» Work request:
Use the director agreement to answer these questions.
1. Which company is offering the agreement?
2. What does the agreement call the date on which the director signs it?
3. Which prevails if the Governing Documents conflict with the agreement?

» Text section:

● ● ● ●

EX-10.30 10 dex1030.htm FORM OF DIRECTOR AGREEMENT Form of Director Agreement

Exhibit 10.30

 

{Name of Director}

  

                                {DATE}

{Current Address}

    

 

Re: Director Agreement

 

Dear                     ,

 

On behalf of Chordiant Software, Inc. (“Company”), I am pleased to have you join the Company’s Board of Directors. This letter sets forth the terms of the Director Agreement (the “Agreement”) that the Company is offering to you.

 

1. APPOINTMENT TO THE BOARD OF DIRECTORS.

 

1.1 Title, Term and Responsibilities. Subject to terms set forth herein, the Company agrees to appoint you to serve as a Director on the Company’s Board of Directors (the “Board”), and you hereby accept such appointment the date you sign this Agreement (the “Effective Date”). You will serve as a Director of the Board from the Effective Date until you voluntarily resign, are removed from the Board or are not reelected (the “Term”). Your rights, duties and obligations as a Director shall be governed by the Certificate of Incorporation and By-Laws of the Company, each as amended from time to time (collectively, the “Governing Documents”), except that where the Governing Documents conflict with this Agreement, this Agreement shall control.

● ● ● ●

» Data section:

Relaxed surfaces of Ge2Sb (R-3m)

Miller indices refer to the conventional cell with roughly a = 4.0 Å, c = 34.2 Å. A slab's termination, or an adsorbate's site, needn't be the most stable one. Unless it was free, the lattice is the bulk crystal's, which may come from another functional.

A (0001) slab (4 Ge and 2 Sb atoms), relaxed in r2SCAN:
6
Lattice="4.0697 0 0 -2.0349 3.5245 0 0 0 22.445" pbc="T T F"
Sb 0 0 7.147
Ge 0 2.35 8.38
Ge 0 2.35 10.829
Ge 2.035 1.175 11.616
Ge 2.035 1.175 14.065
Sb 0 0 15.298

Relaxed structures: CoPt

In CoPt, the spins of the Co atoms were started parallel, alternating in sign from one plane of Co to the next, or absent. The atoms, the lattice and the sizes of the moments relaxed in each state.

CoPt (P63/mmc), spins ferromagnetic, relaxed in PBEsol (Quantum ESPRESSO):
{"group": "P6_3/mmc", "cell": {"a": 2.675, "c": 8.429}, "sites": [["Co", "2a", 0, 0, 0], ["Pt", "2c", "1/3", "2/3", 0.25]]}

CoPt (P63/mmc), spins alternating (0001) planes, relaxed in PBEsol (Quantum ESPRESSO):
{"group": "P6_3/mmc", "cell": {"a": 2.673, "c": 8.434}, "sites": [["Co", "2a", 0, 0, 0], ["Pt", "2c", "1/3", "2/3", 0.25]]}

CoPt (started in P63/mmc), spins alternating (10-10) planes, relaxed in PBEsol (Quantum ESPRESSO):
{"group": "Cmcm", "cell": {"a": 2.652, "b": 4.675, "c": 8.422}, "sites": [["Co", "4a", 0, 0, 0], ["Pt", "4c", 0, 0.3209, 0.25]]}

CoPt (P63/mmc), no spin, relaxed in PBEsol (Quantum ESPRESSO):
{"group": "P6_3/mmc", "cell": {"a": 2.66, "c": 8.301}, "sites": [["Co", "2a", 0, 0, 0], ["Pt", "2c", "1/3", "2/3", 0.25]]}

● ● ● ●

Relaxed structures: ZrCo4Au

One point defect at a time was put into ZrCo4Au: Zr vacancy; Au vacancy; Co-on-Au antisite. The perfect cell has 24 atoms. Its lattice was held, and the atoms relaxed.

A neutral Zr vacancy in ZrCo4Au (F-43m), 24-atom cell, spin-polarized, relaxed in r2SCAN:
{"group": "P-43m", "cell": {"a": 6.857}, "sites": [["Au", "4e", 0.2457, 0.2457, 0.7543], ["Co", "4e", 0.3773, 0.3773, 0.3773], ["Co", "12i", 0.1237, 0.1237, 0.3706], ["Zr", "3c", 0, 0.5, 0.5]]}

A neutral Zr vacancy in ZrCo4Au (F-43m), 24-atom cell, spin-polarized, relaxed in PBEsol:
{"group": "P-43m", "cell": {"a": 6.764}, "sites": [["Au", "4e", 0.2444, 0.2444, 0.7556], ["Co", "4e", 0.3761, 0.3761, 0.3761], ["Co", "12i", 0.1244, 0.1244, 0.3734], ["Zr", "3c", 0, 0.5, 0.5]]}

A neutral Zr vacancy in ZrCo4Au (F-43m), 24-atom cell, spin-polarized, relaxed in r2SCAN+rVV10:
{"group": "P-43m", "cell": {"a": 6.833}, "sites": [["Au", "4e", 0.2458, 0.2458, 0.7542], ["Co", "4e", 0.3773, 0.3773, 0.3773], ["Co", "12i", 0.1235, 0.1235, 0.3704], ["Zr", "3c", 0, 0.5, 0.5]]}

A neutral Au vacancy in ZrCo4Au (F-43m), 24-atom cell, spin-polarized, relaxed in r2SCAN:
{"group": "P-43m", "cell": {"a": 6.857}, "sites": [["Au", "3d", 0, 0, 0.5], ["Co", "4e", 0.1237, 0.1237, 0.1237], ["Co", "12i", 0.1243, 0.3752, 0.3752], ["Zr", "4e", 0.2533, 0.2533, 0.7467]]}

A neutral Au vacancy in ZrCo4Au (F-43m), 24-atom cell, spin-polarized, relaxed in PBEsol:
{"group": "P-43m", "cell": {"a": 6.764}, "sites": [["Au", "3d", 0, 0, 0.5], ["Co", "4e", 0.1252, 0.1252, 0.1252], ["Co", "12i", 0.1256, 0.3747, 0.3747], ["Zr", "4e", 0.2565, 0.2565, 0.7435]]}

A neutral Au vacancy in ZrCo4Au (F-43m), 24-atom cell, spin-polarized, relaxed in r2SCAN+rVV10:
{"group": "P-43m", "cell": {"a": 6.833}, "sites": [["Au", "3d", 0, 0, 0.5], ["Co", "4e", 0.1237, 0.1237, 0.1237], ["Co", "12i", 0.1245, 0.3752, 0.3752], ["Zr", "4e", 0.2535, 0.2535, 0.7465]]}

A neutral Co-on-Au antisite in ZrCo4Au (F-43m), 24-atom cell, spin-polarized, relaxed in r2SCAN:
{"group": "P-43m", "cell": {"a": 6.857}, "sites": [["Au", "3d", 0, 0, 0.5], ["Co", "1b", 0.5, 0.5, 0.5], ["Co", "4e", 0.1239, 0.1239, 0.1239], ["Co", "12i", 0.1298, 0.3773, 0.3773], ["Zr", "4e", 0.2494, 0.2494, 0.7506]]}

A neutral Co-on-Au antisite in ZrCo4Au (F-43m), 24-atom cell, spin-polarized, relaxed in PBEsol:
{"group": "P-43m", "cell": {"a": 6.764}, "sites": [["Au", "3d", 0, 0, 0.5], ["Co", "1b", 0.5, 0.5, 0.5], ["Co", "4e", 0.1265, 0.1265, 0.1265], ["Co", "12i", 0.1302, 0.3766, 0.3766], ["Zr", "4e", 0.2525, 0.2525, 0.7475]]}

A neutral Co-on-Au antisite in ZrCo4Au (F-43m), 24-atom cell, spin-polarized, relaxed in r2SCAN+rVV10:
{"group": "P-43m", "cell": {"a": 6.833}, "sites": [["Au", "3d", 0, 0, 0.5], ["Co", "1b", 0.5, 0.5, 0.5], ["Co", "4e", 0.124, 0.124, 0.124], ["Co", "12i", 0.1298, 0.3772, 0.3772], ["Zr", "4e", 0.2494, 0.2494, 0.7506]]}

● ● ● ●

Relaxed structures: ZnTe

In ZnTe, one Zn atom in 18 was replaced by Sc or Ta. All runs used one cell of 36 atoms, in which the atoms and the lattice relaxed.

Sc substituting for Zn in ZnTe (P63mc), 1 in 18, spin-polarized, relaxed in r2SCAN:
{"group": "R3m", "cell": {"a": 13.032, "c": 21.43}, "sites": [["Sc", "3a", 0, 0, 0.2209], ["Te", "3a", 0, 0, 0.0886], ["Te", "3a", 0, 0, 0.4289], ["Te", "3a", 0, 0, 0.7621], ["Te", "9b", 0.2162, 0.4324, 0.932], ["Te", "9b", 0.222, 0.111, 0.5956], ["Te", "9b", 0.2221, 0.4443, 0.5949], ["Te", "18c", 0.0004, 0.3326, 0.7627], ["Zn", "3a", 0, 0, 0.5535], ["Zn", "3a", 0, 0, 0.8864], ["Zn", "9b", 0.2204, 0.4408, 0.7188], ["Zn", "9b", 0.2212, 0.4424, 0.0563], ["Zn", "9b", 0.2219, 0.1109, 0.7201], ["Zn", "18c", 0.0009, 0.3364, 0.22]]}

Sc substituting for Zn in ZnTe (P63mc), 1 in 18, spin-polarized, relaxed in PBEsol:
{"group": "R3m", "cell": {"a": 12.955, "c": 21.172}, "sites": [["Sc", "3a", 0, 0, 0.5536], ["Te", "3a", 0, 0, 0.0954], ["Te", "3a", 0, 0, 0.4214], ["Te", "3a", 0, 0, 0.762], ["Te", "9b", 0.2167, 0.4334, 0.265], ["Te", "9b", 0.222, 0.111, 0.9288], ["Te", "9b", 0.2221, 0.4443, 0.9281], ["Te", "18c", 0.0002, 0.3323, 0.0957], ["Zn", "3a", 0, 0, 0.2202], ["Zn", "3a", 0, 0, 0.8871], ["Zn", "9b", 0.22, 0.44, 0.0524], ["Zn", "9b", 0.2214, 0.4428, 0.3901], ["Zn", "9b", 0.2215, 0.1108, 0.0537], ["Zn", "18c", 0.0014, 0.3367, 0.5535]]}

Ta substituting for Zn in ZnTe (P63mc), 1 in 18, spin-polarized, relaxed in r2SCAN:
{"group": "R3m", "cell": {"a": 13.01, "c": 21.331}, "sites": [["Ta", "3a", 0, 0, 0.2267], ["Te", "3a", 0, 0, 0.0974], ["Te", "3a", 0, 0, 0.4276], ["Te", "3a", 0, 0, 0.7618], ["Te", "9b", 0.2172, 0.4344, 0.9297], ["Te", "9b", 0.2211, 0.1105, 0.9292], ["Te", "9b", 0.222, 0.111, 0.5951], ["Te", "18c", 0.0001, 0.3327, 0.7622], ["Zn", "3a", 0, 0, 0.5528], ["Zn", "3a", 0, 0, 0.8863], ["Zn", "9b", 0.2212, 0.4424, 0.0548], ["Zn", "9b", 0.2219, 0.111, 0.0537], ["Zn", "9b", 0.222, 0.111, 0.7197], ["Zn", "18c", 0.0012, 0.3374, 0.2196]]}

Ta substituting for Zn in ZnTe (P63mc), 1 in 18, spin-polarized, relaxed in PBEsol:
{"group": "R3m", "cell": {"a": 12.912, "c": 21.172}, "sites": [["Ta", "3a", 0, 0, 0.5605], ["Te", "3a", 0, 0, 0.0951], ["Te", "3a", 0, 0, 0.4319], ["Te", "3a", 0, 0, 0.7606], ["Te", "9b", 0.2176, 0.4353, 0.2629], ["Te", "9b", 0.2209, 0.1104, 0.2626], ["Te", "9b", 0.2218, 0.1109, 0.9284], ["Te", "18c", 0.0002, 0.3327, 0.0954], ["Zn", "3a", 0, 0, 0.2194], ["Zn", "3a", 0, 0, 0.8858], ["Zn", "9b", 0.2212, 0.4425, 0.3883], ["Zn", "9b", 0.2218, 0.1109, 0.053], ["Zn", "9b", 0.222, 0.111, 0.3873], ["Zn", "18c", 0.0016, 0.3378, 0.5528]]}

● ● ● ●

» Task result:
1. Chordiant Software, Inc.
2. It is called the "Effective Date."
3. The agreement prevails over the Governing Documents.